This project is part of the Udacity Self-Driving Car Engineer Nanodegree. It performs vehicle identification with boundary boxes in images and videos using "classical" computer vision techniques such as
- Support Vector Machines (SVM)
- Histogram of Oriented Gradients (HOG)
- Spatial Binning
A pre-trained classifier is included in this repo, but for changes in the parameters, you need to download training images such as GTI vehicle image database and Kitti vision dataset -> object -> 2D object. Please unpack the images to a folder train_images, separated into vehicles and non-vehicles. An example video file can be downloaded here.
git clone https://github.com/jhallier/Vehicle-Detection
cd Vehicle-Detection
pip install -r requirements.txt
Run a sample visualization of the data and some transformations on the images
python data_exploration.py
Run a vehicle detection pipeline on a video image
python main.py
The pipeline of the transformation is as follows:
- Perform a Histogram of Oriented Gradients (HOG) feature extraction on a labeled training set of images and train a classifier Linear SVM classifier
- Perform spatial color binning and histograms of color on the image, and append the result to the feature vector
- Run sliding windows of different sizes across the image and generate a heatmap of each positive result
- Threshold the heatmap to prevent false positives and combine continuous heatmap regions to one detection result with a boundary box
- Run the pipeline on a video and save the output video file with the resulting boundary boxes drawn upon
With the function extract_features_path from support_functions.py, the images are read in one by one and a feature vector is extracted. First, spatial binning is performed (if the flag is set), then color histogram, and then HOG features are extracted with the get_hog_features function.
Below is an example of car and a non-car image from the dataset.
From these car and non-car images, the color space is transformed and a HOG transformation applied to each channel. HOG calculates the main gradient direction in small parts of the image. The gradient is discretized in n orientations. For example, 9 orientations means the main direction of the gradient is calculated in steps of 45 degrees. This allows a generalization of a car image, where the shape may differ a little from image to image, but the rough proportions of the car are similar and distinct to other non-car images.
Below is an example of the YCrCb color space, which shows that all three different channel show a slightly different HOG, but all are distinctly different from the non-car image. Channel 1 seems to be most interesting for the general shape of the car, and channel three for the color values, which can be used in the spatial color binning.

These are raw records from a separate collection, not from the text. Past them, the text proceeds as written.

orthorhombic ordered ScAgAl₀.₂₅Ga₀.₇₅ [Imm2] | HSE06 hybrid DFT | volume 18.7 Å³ per atom
Al3P2As [I-4m2] | GGA-PBEsol | volume 21.3 Å³ per atom
tetragonal K₂WOCl₅ [I4mm] | HSEsol | volume 24.9 Å³ per atom
cubic YbNi₄Cd [F4̄3m], (111)-plane biaxial strain: -1% | HISS | volume 13.9 Å³ per atom
rhombohedral Cu₅Ge [R32], (0001)-plane biaxial strain: +0.8% | r2SCAN-L | volume 12.5 Å³ per atom
L11 CuNi [R3̄m] | HSE06 hybrid DFT (remark: doubtful) | volume 11.8 Å³ per atom
monoclinic Lu₂Ti₂O₇ [C2/m] | r2SCAN+SOC | volume 14.2 Å³ per atom
orthorhombic Zr₂ZnN [Cmcm] | HSE06 hybrid DFT | volume 15.6 Å³ per atom
monoclinic CaBeSe₂ [Cm] | GGA-PBEsol | volume 22.5 Å³ per atom
monoclinic ordered Ba₂Sn₀.₅Si₀.₅Te₄ [Pm] | GGA-PBEsol | volume 37.1 Å³ per atom
tetragonal ordered CdS₀.₂₅Se₀.₅Te₀.₂₅ [P4̄m2] | Stillinger-Weber (force field) | volume 28.4 Å³ per atom
AuNiO2 [P63/mmc] | HSE06 hybrid DFT | volume 11.5 Å³ per atom
Ba2Ru2RhAuB4 [C222] | PET-OMat-S (machine-learned potential) | volume 18.3 Å³ per atom
tetragonal InSc₂Zr [P4/mmm] | WC | volume 22.3 Å³ per atom
Zr5Ru3 [P4/mmm] | DFT-LDA | volume 17.7 Å³ per atom
rhombohedral ordered Ga₀.₄Al₀.₆P₀.₆As₀.₄ [R3m], (0001)-plane biaxial strain: -1% | r2SCAN meta-GGA | volume 21.1 Å³ per atom
hexagonal Ga₃AsSb₂ [P6₃mc] | GGA-PBEsol | volume 26.6 Å³ per atom
AlPbO3 [P-31m] | MACE-MPA-0 (machine-learned potential) | volume 16.3 Å³ per atom
monoclinic ScNbO₄ [C2/m] | r2SCAN+D3(BJ)-ATM | volume 13.6 Å³ per atom
monoclinic AlCu [P2₁/m] | GGA-PBEsol | volume 13.3 Å³ per atom [lab value: AlCu (C2/m): volume = 14.03 Å³/atom (diffraction)]
tetragonal LaYO₂H₂ [P4̄m2], SL with (m, n) = (1, 1) | GGA-PBEsol | volume 13.3 Å³ per atom
PbCdSnS3 [P3m1] | vdW-DF3-opt1 | volume 23.2 Å³ per atom
monoclinic ordered Mg₀.₅Hg₀.₅S₀.₅Se₀.₂₅Te₀.₂₅ [Cm] | r2SCAN+D4+SOC | volume 27.1 Å³ per atom
hexagonal SrAuGe [P6̄m2] | r2SCAN meta-GGA | volume 24.9 Å³ per atom
LaAu2In2 [I4/mmm] | PET-OMat-S (machine-learned potential) | volume 24.6 Å³ per atom
tetragonal ordered Cd₀.₇₅Zn₀.₂₅Se [I4̄2m] | Stillinger-Weber (force field) | volume 26.4 Å³ per atom
tetragonal ordered TiSi₀.₅Ge₀.₅Te [P4̄m2] | vdW-DF3-opt2 (remark: doubtful: it relaxed to a cell whose proportions differ from the given one's by over 8%) | volume 20.2 Å³ per atom
cubic PdCuZn₂ [Fm3̄m] | AM05 | volume 13.0 Å³ per atom
La2LuSnN [P4/mmm] | vdW-DF | volume 26.3 Å³ per atom
rhombohedral MgHg₆Te₇ [R3m] | PET-OMAD-S (machine-learned potential) | volume 34.5 Å³ per atom
Ti3RuRh2 [P4/mmm] | GGA-PBEsol | volume 14.3 Å³ per atom
cubic MgTiRhAl [F4̄3m] | r2SCAN meta-GGA | volume 15.1 Å³ per atom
Computed values

WC predicts that RbK₂Ag₃Sb₂ in R3̄m (remark: doubtful: it includes the strain energy of another functional's geometry) has an energy of mixing from K3Ag3Sb2 and Rb3Ag3Sb2 in the R-3m structure of -11.86 meV/atom.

DFT results

At the rev-vdW-DF2 level, the CH3OH adsorbate on the Mo(110) slab with a pre-existing adlayer of 2.3 Cp rings/nm² (in-plane cell area 1.75 nm²) (remark: this method missed its lab check on clean surfaces; the clean surface's cell may differ in width) shows an adsorption energy difference from the bare surface (positive if weaker) of 0.10 eV.
According to rev-vdW-DF2, NH2 coadsorbed with EtCp on Ru(0001) (EtCp preadsorbed at 1.9 nm⁻²) (in-plane cell area 1.59 nm²) (remark: this method missed its lab check on clean surfaces; the clean surface's cell may differ in width) has an adsorption energy difference from the bare surface (positive if weaker) of 0.23 eV.
According to optB88-vdW//rev-vdW-DF2, H2 adsorbed on the Rh(111) surface precovered with 6.0 × 10^14 I atoms/cm² (in-plane cell area 1.01 nm²) (remark: the same calculation in rev-vdW-DF2 missed its lab check on clean surfaces; it may split as it lands) has an adsorption energy difference from the bare surface (positive if weaker) of 0.18 eV.
At the rev-vdW-DF2 level, NH2 adsorbed on Ir(111) precovered with 3.1 acac per nm² (1.61 nm² cell, acac: acetylacetonate) (remark: this method missed its lab check on clean surfaces; the layer rearranges into a lower form than its reference; the layer has a lower arrangement that the search missed; the search may have missed a lower arrangement of the layer; the clean surface's cell may differ in width) shows an adsorption energy difference from the bare surface (positive if weaker) of 0.77 eV.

Calculated properties

the pre-reactive complex of the abstraction ScCl₃ + CH₃ → ScCl₂ + CH₃Cl in the gas phase (spin-1/2 state) was studied in PBE0-D3(BJ)//ωB97X-D3(BJ) (remark: not checked against measurements), where its relative enthalpy ΔH at 298 K (isolated reactants taken as zero) equals -53.9 kJ/mol.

With DFT (r2SCAN), we obtain for a chlorine–phosphorus defect pair (Cl_C–P_C) in 4H-silicon carbide (polytype 4H, defect charge -1, local symmetry C1) an interatomic distance d_P–Si from the defect P, averaged over 4 adjacent Si atoms of 2.120 Å and a total spin magnetic moment of 1 μ_B.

First-principles data

In3GaSb4 in P-43m by r²SCAN+rVV10 → V/N 31.3 Å^3/atom
GdCoGa$_5$ in P4/mmm, (103)-oriented surface by r2SCAN → surface formation energy 1.27 J m⁻²
Na$_{13}$Pb$_2$ in P$\bar{1}$, (212)-oriented surface by r2SCAN → surface formation energy 0.30 J m⁻²
Cu$_2$CdSiS$_4$ in Pmn2$_1$ by HSE06 → V/N 19.5 Å^3/atom [expt.: volume 19.24 Å³/atom (diffraction)]
SnSiTe$_3$ in P$\bar{3}$1m by r²SCAN+rVV10 → net spin moment 0.00 μB per atom
Ni$_5$In in P6/mmm, (10$\bar{1}$0)-oriented surface by r2SCAN → surface formation energy 1.74 J m⁻²
tantalum pentoxide in Pnma by r2SCAN → net spin moment 0.00 μB per atom
LiVMoO$_6$ in Cm by HSE06 → calculated energy band gap 4.19 eV
Mg$_3$VO$_4$ in P2/c, (10$\bar{1}$)-oriented surface by r²SCAN+U → surface formation energy 1.19 J m⁻²
YNiP$_2$ in I$\bar{4}$m2 by r2SCAN → compression modulus 128 GPa
marcasite-type osmium diphosphide by HSE06 → net spin moment 0.00 μB per atom
LuInO3 in P63cm by r²SCANh → formation energy from the elements -2.84 eV per atom
Li$_2$VF$_6$ in P4$_2$/mnm by r²SCAN+U → formation energy from the elements -3.15 eV per atom
Nd$_2$Os$_2$Ga in Immm by r2SCAN → compression modulus 111 GPa
CuPN2 in I-42d by r²SCAN+rVV10 → V/N 9.5 Å^3/atom
Mn$_3$FeGe$_2$ in Ibam by PBEsol+DMFT at 600 K with a fixed double counting, paramagnetic → DMFT-calculated electronic gap of the paramagnet 0.0 eV, largest DMFT instantaneous local moment m$_{inst}$ along the spin quantisation axis 3.54 μB, long-time local moment from DMFT 3.34 μB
Simulation summary

| Formula | Symmetry | Case | Theory | Result |
|---|---|---|---|---|
| Li2BrI | P4/mmm | - | DFT-LDA | lowest zone-center optical phonon frequency (negative if imaginary) -32.91 cm^-1; relative permittivity εr (electronic contribution, averaged over directions) 4.079; directionally averaged long-wavelength refractive index 2.020; optical anisotropy Δn (ne − no) -0.017 |
| Hg3Mg5S7Se | P3m1 | -1% (0001) biaxial strain | r2SCAN meta-GGA | a 4.071 Å; unit cell dimension c 26.82 Å; ρ_calc 4.429 g cm⁻³; average nearest-neighbour interatomic distance 2.475 Å; shortest Se nearest-neighbour distance 2.517 Å; first-shell Se bond distance (max.) 2.655 Å |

DFT results

DFT-PBEsol gives Pt3Ge (space group C2/m) (remark: doubtful) a density of states within about 0.2 eV of the Fermi level of 0.232 states/eV per atom. rev-vdW-DF2 predicts that the (10-10) surface of ZrN (space group P63/mmc) (d_slab = 8.3 Å) has a density of states within about 0.2 eV of the Fermi level of 0.382 states/eV per atom. DFT (r2SCAN) predicts that the (10-10) surface of CrMo3N4 (space group P-3m1) (d_slab = 9.7 Å) (remark: doubtful) has a density of states within about 0.2 eV of the Fermi level of 0.541 states/eV per atom. DFT-PBE predicts that the (110) surface of MoN (space group I4/mmm) (d_slab = 6.0 Å) has a density of states within about 0.2 eV of the Fermi level of 0.268 states/eV per atom. DFT-PBE predicts that the (100) surface of ε-InAu3 (d_slab = 9.4 Å) has a density of states within about 0.2 eV of the Fermi level of 0.400 states/eV per atom. DFT-PBE gives the (11-20) surface of CoRh (space group P-6m2) (d_slab = 5.3 Å) a density of states within about 0.2 eV of the Fermi level of 1.320 states/eV per atom, a spin polarisation near the Fermi level of -54.31 % and a largest spin moment on one atom of 2.080 μB. r²SCAN+rVV10 predicts that the (001) surface of TiGeSi (space group C2/c) (d_slab = 4.3 Å) has a density of states within about 0.2 eV of the Fermi level of 0.690 states/eV per atom. DFT (LDA) gives a freestanding sheet of MoSn2Ti2Se10 (space group C2) (2L) (remark: doubtful: the cells may differ in a second way, such as a distortion that only some of them made, so their differences needn't come from the stated change) a density of states within about 0.2 eV of the Fermi level of 0.310 states/eV per atom. DFT-PBEsol predicts that the (100) surface of PdNiGe2 (space group Pmn21) (8.8 Å film) has a density of states within about 0.2 eV of the Fermi level of 0.490 states/eV per atom. DFT-PBE gives the (100) surface of TiAu3 (space group I4/mmm) (4.3 Å film) a density of states within about 0.2 eV of the Fermi level of 0.931 states/eV per atom, a spin polarisation near the Fermi level of 31.20 % and a largest spin moment on one atom of 0.429 μB. DFT-PBE gives LaRu2P2 (space group I4/mmm) a density of states within about 0.2 eV of the Fermi level of 0.541 states/eV per atom. DFT (r2SCAN) predicts that the (11-20) surface of WC-type NbN (space group P-6m2) (7.3 Å film) has a density of states within about 0.2 eV of the Fermi level of 0.528 states/eV per atom. DFT (r2SCAN) gives a (001) surface slab of Co2Fe (~8 Å thick ({0001} of the parent hexagonal lattice), outermost Fe replaced by Mn) a density of states within about 0.2 eV of the Fermi level of 0.784 states/eV per atom, a spin polarisation near the Fermi level of -65.30 % and a largest spin moment on one atom of 3.575 μB. DFT-PBE predicts that the (100) surface of SnCuNi2 (space group Ama2) (d_slab = 8.5 Å) has a density of states within about 0.2 eV of the Fermi level of 0.676 states/eV per atom. r²SCAN+D3(BJ) predicts that a freestanding sheet of MoPI (space group P63mc) (1L nanosheet) (remark: doubtful) has a density of states within about 0.2 eV of the Fermi level of 1.115 states/eV per atom. SCAN gives 1T-TiSe2 a density of states within about 0.2 eV of the Fermi level of 0.239 states/eV per atom and a mean Fermi velocity of 3.958 10⁵ m/s.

As a comparison, here are the HOG transformations for the HLS color space, where channel 2 still catches some of the shape, but the other channels are inferior compared to YCrCb.
A linear SVM was trained using all three HOG channels combined, a spatial binning feature with 32x32 size, and color histogram with 32 bins. The feature vector is normalized with the sklearn function StandardScaler, which has the advantage that the same normalization can later be applied to the images from the video stream. 20% of the images are used as a test set and a linear SVM is trained to classify cars and non-cars.